START Extracted text
This post was originally published on DIY Network’s blog Made + Remade in March 2015.
The metal cabinets installed in our entryway were owed new handles as part of being refinished. The vintage handle set that had been on the cabinets when I bought them were a cool, retro form, but they were plastic (not metal, as it would appear) and one of the two was cracked.
Creating a new set of handles seemed a natural part of this cabinet upcycle, and leather drawer pull inspiration runneth abundant these days. I found a genuine leather belt at a secondhand store for just $1 (finding my preferred color and width was a little tricky, but boy, this was a rewarding find!) The holes that were already pierced through the metal doors from the old hardware dictated how it would need to be installed.
I have a stash of very, very old hardware from my Grandpa that I tap into from time to time. There are a lot of screws and bolts and nuts that aren’t necessarily sizes that I would find use for regularly, but for a light-duty project like this, I thought incorporating some of the vintage square head bolts that were already “in the family” would be a perfect touch.
END Extracted text
Problem requirements:
Using the blog post on new handles for metal cabinets, answer each of the following:
(a) In what month and year was the post originally published?
(b) How much did the leather belt cost at the secondhand store?
(c) Which type of vintage bolts did the writer think would be a perfect touch?
START Data listing
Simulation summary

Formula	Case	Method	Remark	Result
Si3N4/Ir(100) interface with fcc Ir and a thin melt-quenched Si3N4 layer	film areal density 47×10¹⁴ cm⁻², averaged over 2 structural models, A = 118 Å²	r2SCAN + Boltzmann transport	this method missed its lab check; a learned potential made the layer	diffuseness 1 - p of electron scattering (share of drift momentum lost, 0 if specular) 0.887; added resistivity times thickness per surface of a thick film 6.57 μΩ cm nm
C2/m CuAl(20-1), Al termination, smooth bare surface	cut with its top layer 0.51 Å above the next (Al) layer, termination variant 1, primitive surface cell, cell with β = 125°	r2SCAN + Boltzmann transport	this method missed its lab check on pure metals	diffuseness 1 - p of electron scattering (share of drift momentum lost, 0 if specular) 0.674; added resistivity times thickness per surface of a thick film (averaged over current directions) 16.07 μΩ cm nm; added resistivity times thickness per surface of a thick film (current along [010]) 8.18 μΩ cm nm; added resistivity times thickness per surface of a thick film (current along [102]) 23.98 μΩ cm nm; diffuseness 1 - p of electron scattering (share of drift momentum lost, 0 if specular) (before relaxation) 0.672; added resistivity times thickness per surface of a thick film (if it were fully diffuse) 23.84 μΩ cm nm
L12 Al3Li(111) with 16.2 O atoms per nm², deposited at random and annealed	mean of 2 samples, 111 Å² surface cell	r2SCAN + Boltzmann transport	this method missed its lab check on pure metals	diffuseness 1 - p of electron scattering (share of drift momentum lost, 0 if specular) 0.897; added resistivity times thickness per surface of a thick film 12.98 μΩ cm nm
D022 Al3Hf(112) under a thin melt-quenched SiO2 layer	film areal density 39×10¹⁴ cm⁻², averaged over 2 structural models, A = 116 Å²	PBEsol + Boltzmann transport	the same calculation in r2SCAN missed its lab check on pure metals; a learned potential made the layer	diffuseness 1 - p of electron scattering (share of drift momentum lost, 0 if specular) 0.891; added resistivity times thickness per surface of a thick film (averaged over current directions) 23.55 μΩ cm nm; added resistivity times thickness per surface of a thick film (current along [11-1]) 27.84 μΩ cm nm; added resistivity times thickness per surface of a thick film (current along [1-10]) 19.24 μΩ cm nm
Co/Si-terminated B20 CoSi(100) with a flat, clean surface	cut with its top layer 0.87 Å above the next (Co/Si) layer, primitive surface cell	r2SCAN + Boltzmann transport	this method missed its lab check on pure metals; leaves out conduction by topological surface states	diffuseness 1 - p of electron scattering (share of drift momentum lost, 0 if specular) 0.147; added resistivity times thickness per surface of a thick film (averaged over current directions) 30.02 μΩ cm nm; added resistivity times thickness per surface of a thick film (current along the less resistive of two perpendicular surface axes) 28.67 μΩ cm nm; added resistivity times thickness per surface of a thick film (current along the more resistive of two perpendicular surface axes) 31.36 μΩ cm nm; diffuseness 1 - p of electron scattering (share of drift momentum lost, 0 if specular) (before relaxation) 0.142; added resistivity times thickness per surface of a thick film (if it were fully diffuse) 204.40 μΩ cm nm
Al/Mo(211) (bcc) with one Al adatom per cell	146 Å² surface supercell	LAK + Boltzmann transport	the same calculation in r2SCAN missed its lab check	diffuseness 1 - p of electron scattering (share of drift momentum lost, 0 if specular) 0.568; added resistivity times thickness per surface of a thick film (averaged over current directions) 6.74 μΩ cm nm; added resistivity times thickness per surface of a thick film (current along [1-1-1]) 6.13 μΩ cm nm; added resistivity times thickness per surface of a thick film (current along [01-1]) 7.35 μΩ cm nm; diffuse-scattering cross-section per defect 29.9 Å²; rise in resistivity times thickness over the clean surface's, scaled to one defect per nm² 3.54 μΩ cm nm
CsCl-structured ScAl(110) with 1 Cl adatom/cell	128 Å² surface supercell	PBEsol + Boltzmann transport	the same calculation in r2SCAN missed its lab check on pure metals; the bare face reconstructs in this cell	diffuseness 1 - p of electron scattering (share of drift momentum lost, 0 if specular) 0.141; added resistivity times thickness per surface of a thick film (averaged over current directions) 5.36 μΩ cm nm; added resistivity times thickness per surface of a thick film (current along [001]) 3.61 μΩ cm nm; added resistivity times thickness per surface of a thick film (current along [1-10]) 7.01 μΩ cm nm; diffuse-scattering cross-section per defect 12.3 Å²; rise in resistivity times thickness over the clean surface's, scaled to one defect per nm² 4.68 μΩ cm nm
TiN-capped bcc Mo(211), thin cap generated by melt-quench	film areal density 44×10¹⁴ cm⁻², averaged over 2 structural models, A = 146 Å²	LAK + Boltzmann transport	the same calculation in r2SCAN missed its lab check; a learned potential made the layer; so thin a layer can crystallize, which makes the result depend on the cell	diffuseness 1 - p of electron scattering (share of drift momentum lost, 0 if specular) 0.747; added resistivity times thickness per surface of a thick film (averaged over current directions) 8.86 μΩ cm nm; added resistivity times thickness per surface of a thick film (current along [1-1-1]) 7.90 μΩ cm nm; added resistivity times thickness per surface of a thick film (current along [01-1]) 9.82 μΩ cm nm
END Data listing
Worked solution:
(a) March 2015
(b) $1
(c) Square head bolts